His father provided a large legacy, but Schaumburg's Zion Young is his own man
Schaumburg junior Zion Young has the pleasure of seeing his father at school all the time. Just hanging out.
"He's got his picture on the wall. Every day I go to gym I look at him like, 'I'm that guy's son,'" he said.
That guy on Schaumburg's Wall of Fame is Tony Young, who as a junior was the defensive bulldog on the Saxons' 2001 Class AA boys basketball champion, the 29-3 team that beat Eddy Curry and Thornwood.
As a senior Tony earned Mid-Suburban League West MVP and Illinois Basketball Coaches Association third-team all-state honors. At Southern Illinois he was a three-time Missouri Valley Conference All-Defensive Team pick and first-team MVC as a junior.
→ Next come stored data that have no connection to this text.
Relaxed structures from a DFT study of Ir(acac)3 adsorbed on hydroxylated α-Al2O3(0001), with 15.3 bridging OH per nm²

They can include metastable forms and reference structures, such as a clean host or a free molecule. Learned potentials proposed many of the starting structures, and made any amorphous part.

The free adsorbate (C15H21IrO6), relaxed in r2SCAN+rVV10:
43
C15H21IrO6
Ir 0.002 0.001 -0.001
C 2.195 -0.107 -3.643
C 1.516 0.434 -2.418
O 0.977 -0.463 -1.689
C 1.524 1.812 -2.175
C 0.949 2.495 -1.097
C 1.071 3.989 -1.017
O 0.301 1.977 -0.129
H 2.65 0.678 -4.242
H 2.961 -0.824 -3.342
H 1.469 -0.651 -4.249
H 2.036 2.421 -2.906
H 1.623 4.403 -1.857
H 1.572 4.262 -0.086
H 0.073 4.43 -0.984
C -1.519 0.687 3.91
C -0.548 0.4 2.803
O -1.08 0.372 1.644
C 0.804 0.195 3.104
C 1.848 -0.083 2.215
C 3.241 -0.269 2.741
O 1.754 -0.207 0.948
H -1.038 0.712 4.885
H -2.006 1.645 3.721
H -2.301 -0.074 3.913
H 1.073 0.26 4.149
H 3.605 -1.257 2.455
H 3.29 -0.164 3.822
H 3.904 0.463 2.276
C -1.308 -4.043 0.119
C -1.284 -2.575 -0.191
O -0.261 -1.967 0.27
C -2.329 -2.007 -0.929
C -2.479 -0.669 -1.311
C -3.682 -0.257 -2.11
O -1.681 0.29 -1.049
H -0.409 -4.512 -0.287
H -2.188 -4.536 -0.288
H -1.282 -4.185 1.201
H -3.113 -2.682 -1.24
H -4.222 0.523 -1.571
H -3.355 0.176 -3.058
H -4.351 -1.091 -2.307

A slab (Al49C15H42IrO90), relaxed in r2SCAN+rVV10 with the first 35 atoms held:
197
Lattice="12.5758 0 0 -6.2879 10.891 0 0 0 31" pbc="T T F"
Al 0.001 0 5
Al 8.085 1.556 5
Al 3.594 3.112 5
Al -0.897 4.668 5
Al 7.187 6.224 5
Al 2.696 7.78 5
Al -1.796 9.335 5
O 11.002 0.59 5.137
O 1.299 1.069 5.137
O 3.871 1.453 5.137
O 6.511 2.146 5.137
O 9.383 2.625 5.137
O -0.621 3.009 5.137
O 2.019 3.702 5.137
O 4.892 4.181 5.137
O 7.464 4.565 5.137
O -2.472 5.258 5.137
O 0.401 5.737 5.137
O 2.972 6.121 5.137
O 5.612 6.814 5.137
O -4.091 7.293 5.137
O -1.519 7.677 5.137
O 1.121 8.369 5.137
O 3.994 8.848 5.137
O 6.565 9.233 5.137
O -3.37 9.925 5.137
O -0.498 10.404 5.137
O 2.074 10.789 5.137
Al 5.391 1.038 6.002
Al 0.899 2.594 6.002
Al 8.984 4.149 6.002
Al 4.492 5.705 6.002
Al 0.001 7.261 6.002
Al -4.49 8.817 6.002
Al 3.594 10.373 6.002
Al 2.695 0.519 6.281
Al 10.78 2.075 6.28
Al 6.288 3.631 6.28
Al 1.797 5.187 6.281
Al -2.694 6.743 6.28
Al 5.39 8.299 6.281
Al 0.899 9.854 6.281
O 4.276 0.066 7.28
O 6.789 0.559 7.276
O 9.598 0.933 7.278
O -0.216 1.621 7.282
O 2.297 2.115 7.279
O 5.106 2.489 7.279
O 7.868 3.177 7.278
O 10.383 3.671 7.276
O 0.616 4.045 7.279
O 3.377 4.734 7.281
O 5.89 5.228 7.277
O 8.7 5.6 7.277
O -1.113 6.289 7.28
O 1.4 6.783 7.279
O 4.208 7.157 7.28
O 6.969 7.845 7.28
O -3.092 8.338 7.276
O -0.283 8.712 7.279
O 2.479 9.4 7.282
O 4.992 9.894 7.279
O -4.776 10.267 7.279
Al 8.086 1.555 8.146
Al -0.896 4.666 8.15
Al 7.188 6.223 8.148
Al -1.796 9.334 8.149
Al 3.594 3.111 8.153
Al 2.697 7.778 8.153
Al -6.287 10.889 8.153
Al 5.385 1.037 8.609
Al 0.898 2.592 8.613
Al 8.982 4.152 8.608
Al 4.489 5.707 8.612
Al -0.001 7.261 8.611
Al -4.494 8.818 8.612
Al 3.592 10.372 8.612
O 8.36 0.121 9.462
O 11.184 0.476 9.472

Zion, though, is his own man. He's got to be.
Tony Young, a guard, was all fast-twitch fibers. Zion, always among the biggest of his peers, is a 6-foot-6, 230-pound forward-post off to a fast start in his first year at Schaumburg.
Transferring from Fenwick after his sophomore year - his father was the Friars' coach for two years after four seasons at Marmion - Zion is averaging close to a double-double at 13.6 points, 9.7 rebounds and nearly 2 blocks a game.
Saxons coach Jason Tucker called Zion's arrival "a blessing." After Tuesday's 30-29 victory against Prospect the Saxons were 7-0 and Tucker was sitting on 299 career victories, including totals from prior coaching stints at Taft, Sullivan and Luther North.
"It was out of nowhere that he came in, and he fit in like a glove," Tucker said. "A great thing is he's been playing with these guys for a long time. He's a very unselfish player, he cares about winning more than he cares about himself, and he impacts everything."
Zion was raised in East St. Louis, where Tony Young was the Flyers' boys basketball coach and athletic director. Before Zion entered fourth grade the Youngs moved back to Schaumburg.
He's known all of his teammates since then and played with several in the Junior Saxons feeder program, such as Javonte McCoy, Clark Easley, Mike Tancredi and All-Area returner Jordan Tunis.
"We were excited about the year even before Zion got here, now it just added a lot more," Tucker said. Unless something crazy happens this unit will blow away last year's 10-20 record.
Tony Young gets a kick out of hearing his son's name called in the same gym he played in, but he realizes there may be pressure involved in that, too. Tony was pleased that when uniforms were assigned Zion took No. 25, not Tony's old 15.
"I couldn't do nothing but respect that, I love it," Tony Young said.
"My job is to make sure he understands that he can't get by off the work that I did. He has to make a name for himself and it's probably going to be a little bit harder because of people's expectations," he said.
"My thing to Zion is keep being yourself and enjoy the game."
He's doing that, and has his own downstate goals. But it's still surreal when Zion passes that photo on the way to gym class.
"It's just unreal that my dad won state and I'm going here, playing basketball," he said.